The first line of the data below and every line after it, through the one with "levels 2.351 eV", must be transcribed without change.

Extracted records:
*****

First-principles data

* AgGaSTe (space group I212121), Ge substituting for Ga, 25% Ge: DFT-HSE06 theoretical widest gap near the Fermi level 0.543 eV, theoretical gap between filled and empty levels 0.000 eV
* BaGa₂O₄ (space group Ama2, orthorhombic), neutral vacant Ba site, cell size N_atoms = 42: r2SCAN+rVV10 theoretical widest gap near the Fermi level 3.034 eV, theoretical gap between filled and empty levels 0.625 eV
* Zn7SeTe6 (space group R3m), S substituting for Te (site 4 of 6), 1 in 18: PBE0 theoretical widest gap near the Fermi level 2.351 eV, theoretical gap between filled and empty levels 2.351 eV
* Mn3Si2Te6 (space group P-31c), neutral Te vacancy, 44-atom cell: DFT-HSE06 (remark: not the ground state) theoretical widest gap near the Fermi level 0.954 eV, theoretical gap between filled and empty levels 0.954 eV, net spin moment of the cell 60 μB, largest spin moment on one atom 4.696 μB
* chalcopyrite As₂SnZn: SCAN0 theoretical widest gap near the Fermi level 1.289 eV, theoretical gap between filled and empty levels 1.289 eV; vs measured: band gap 0.59 eV (single crystal)
* Ga₈S₂Se₃Te₃ (space group Cm, monoclinic): HSE06+D3(BJ) theoretical widest gap near the Fermi level 1.195 eV, theoretical gap between filled and empty levels 1.195 eV
* Mg2Cd5STe6 (space group Cm), Se substituting for Te (site 5 of 6), 1 in 12: DFT-HSE06 theoretical widest gap near the Fermi level 1.671 eV, theoretical gap between filled and empty levels 1.671 eV
* Cd₈SSeTe₆ (space group Cm, monoclinic), neutral vacant Te site (site 5 of 6), cell size N_atoms = 32: DFT-HSE06 theoretical widest gap near the Fermi level 1.367 eV, theoretical gap between filled and empty levels 1.367 eV
* NaO₈Rb₃W₂ (space group P3̄m1, trigonal), Cl atom occupying an O lattice site (2-fold site), site fraction 1/24: DFT-HSE06 theoretical widest gap near the Fermi level 3.118 eV, theoretical gap between filled and empty levels 2.398 eV, net spin moment of the cell 1 μB
* tetradymite (Bi2Te2S) (space group R-3m), Sb substituting for Bi, 1 in 14: DD-r2SCANH theoretical widest gap near the Fermi level 0.785 eV, theoretical gap between filled and empty levels 0.785 eV; vs measured: undoped Bi2Te2S (R-3m): band gap 0.22 eV (polycrystal, from the Seebeck coefficient against temperature)
* F₅KZr (space group Immm, orthorhombic): DD-RSH-CAM theoretical widest gap near the Fermi level 13.67 eV, theoretical gap between filled and empty levels 13.67 eV
* Al₂Ga₆NP₇ (space group R3m, rhombohedral), Te atom occupying a P lattice site (site 3 of 7), site fraction 1/21: r2SCAN+D4 theoretical widest gap near the Fermi level 0.524 eV, theoretical gap between filled and empty levels 0.000 eV
* As₂Cd (space group I4₁22, tetragonal): DFT-HSE06 theoretical widest gap near the Fermi level 1.029 eV, theoretical gap between filled and empty levels 1.029 eV; vs measured: band gap 1.0 eV (tetragonal)
* AsRhS (space group Pca2₁, orthorhombic), Ru atom occupying a Rh lattice site, site fraction 1/8: DFT-PBEsol theoretical widest gap near the Fermi level 1.073 eV, theoretical gap between filled and empty levels 0.000 eV; vs measured: undoped AsRhS (phase not stated): band gap 1.2 eV
* F₆Ni₂Sr (space group P3̄1m, trigonal), Pt atom occupying a Ni lattice site, site fraction 1/6: DFT-PBEsol (remark: doubtful: the cell isn't fully relaxed) theoretical widest gap near the Fermi level 1.212 eV, theoretical gap between filled and empty levels 1.212 eV
* KHO (space group P21/c): DFT-HSE06 (remark: doubtful: the cells may differ in a second way, such as a distortion that only some of them made, so their differences needn't come from the stated change) theoretical widest gap near the Fermi level 5.467 eV, theoretical gap between filled and empty levels 5.467 eV
* CdMg₂Te₄Zn (space group Amm2, orthorhombic), Al atom occupying a Cd lattice site, site fraction 1/4: DFT-HSE06 theoretical widest gap near the Fermi level 2.176 eV, theoretical gap between filled and empty levels 0.000 eV
* GaAl2P3 (space group P21), Zn substituting for Ga, 1 in 4: DFT-HSE06 theoretical widest gap near the Fermi level 2.195 eV, theoretical gap between filled and empty levels 0.000 eV
* In5AlAs4Sb2 (space group P3m1), Zn substituting for In (site 2 of 5), 1 in 15: DFT-HSE06 theoretical widest gap near the Fermi level 0.229 eV, theoretical gap between filled and empty levels 0.000 eV
* Al2TaNbO8 (space group Cm), neutral O vacancy (site 7 of 8), 36-atom cell: DFT-r2SCAN theoretical widest gap near the Fermi level 2.971 eV, theoretical gap between filled and empty levels 1.058 eV
* double perovskite La₂MgO₆Ti, Lu atom occupying a La lattice site, site fraction 1/8: DFT-HSE06 (remark: doubtful: the cell isn't fully relaxed) theoretical widest gap near the Fermi level 5.027 eV, theoretical gap between filled and empty levels 5.027 eV
* stannite Cu2CdSnSe4 (space group I-42m): AM05 theoretical widest gap near the Fermi level 0.449 eV, theoretical gap between filled and empty levels 0.000 eV; vs measured: band gap 0.89 eV
* ordered Mg₀.₈₇₅Zn₀.₁₂₅O (space group P4/mmm, tetragonal), neutral vacant O site (site 1 of 4), cell size N_atoms = 32: MN15 theoretical widest gap near the Fermi level 4.699 eV, theoretical gap between filled and empty levels 4.699 eV
* AlCuSSe (space group I2₁2₁2₁, orthorhombic), P atom occupying a S lattice site, site fraction 1/8: DFT-PBEsol (remark: doubtful: the moment doesn't fit the electron count, so bands are partly filled on this k-mesh) theoretical widest gap near the Fermi level 1.240 eV, theoretical gap between filled and empty levels 0.000 eV
* Cs2HgClBr3 (space group Immm): DFT-PBEsol theoretical widest gap near the Fermi level 1.193 eV, theoretical gap between filled and empty levels 1.193 eV
* CsF₆NaPb (space group P312, trigonal): TPSSh theoretical widest gap near the Fermi level 5.193 eV, theoretical gap between filled and empty levels 5.193 eV
* MgV2O6 (space group C2/m), Se substituting for V, 1 in 6: DD-r2SCANH (remark: doubtful) theoretical widest gap near the Fermi level 2.603 eV
* rutile F₂Ni (space group P4₂/mnm, tetragonal), Cl atom occupying a F lattice site, site fraction 1/16: DD-RSH-CAM theoretical widest gap near the Fermi level 7.849 eV, theoretical gap between filled and empty levels 7.849 eV, net spin moment of the cell 0.000 μB, largest spin moment on one atom 1.882 μB; vs measured: undoped F2Ni (P42/mnm): band gap 9.0 eV
* ordered Hg₀.₂₅Zn₀.₇₅Te (space group Pmn2₁, orthorhombic): evGW@r2SCAN theoretical widest gap near the Fermi level 1.744 eV, theoretical gap between filled and empty levels 1.744 eV
* NaAgF4 (space group Fmmm), Mg substituting for Na, 1 in 4: DFT-HSE06 theoretical widest gap near the Fermi level 3.244 eV, theoretical gap between filled and empty levels 0.000 eV, net spin moment of the cell 1 μB, largest spin moment on one atom 0.325 μB
* InGaAl3N5 (space group Cm), C substituting for N (next to 2 Al, 1 Ga and 1 In), 1 in 15: DFT-HSE06 theoretical widest gap near the Fermi level 1.793 eV, net spin moment of the cell 1 μB, largest spin moment on one atom 0.400 μB
* CuIO₆Sr (space group P312, trigonal), neutral H interstitial, cell size N_atoms = 27: DFT-HSE06 (remark: doubtful: two programs disagree under PBEsol) theoretical widest gap near the Fermi level 2.301 eV, theoretical gap between filled and empty levels 2.301 eV, net spin moment of the cell 5 μB, largest spin moment on one atom 1.105 μB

*****

Task result:
First-principles data

* AgGaSTe (space group I212121), Ge substituting for Ga, 25% Ge: DFT-HSE06 theoretical widest gap near the Fermi level 0.543 eV, theoretical gap between filled and empty levels 0.000 eV
* BaGa₂O₄ (space group Ama2, orthorhombic), neutral vacant Ba site, cell size N_atoms = 42: r2SCAN+rVV10 theoretical widest gap near the Fermi level 3.034 eV, theoretical gap between filled and empty levels 0.625 eV
* Zn7SeTe6 (space group R3m), S substituting for Te (site 4 of 6), 1 in 18: PBE0 theoretical widest gap near the Fermi level 2.351 eV, theoretical gap between filled and empty levels 2.351 eV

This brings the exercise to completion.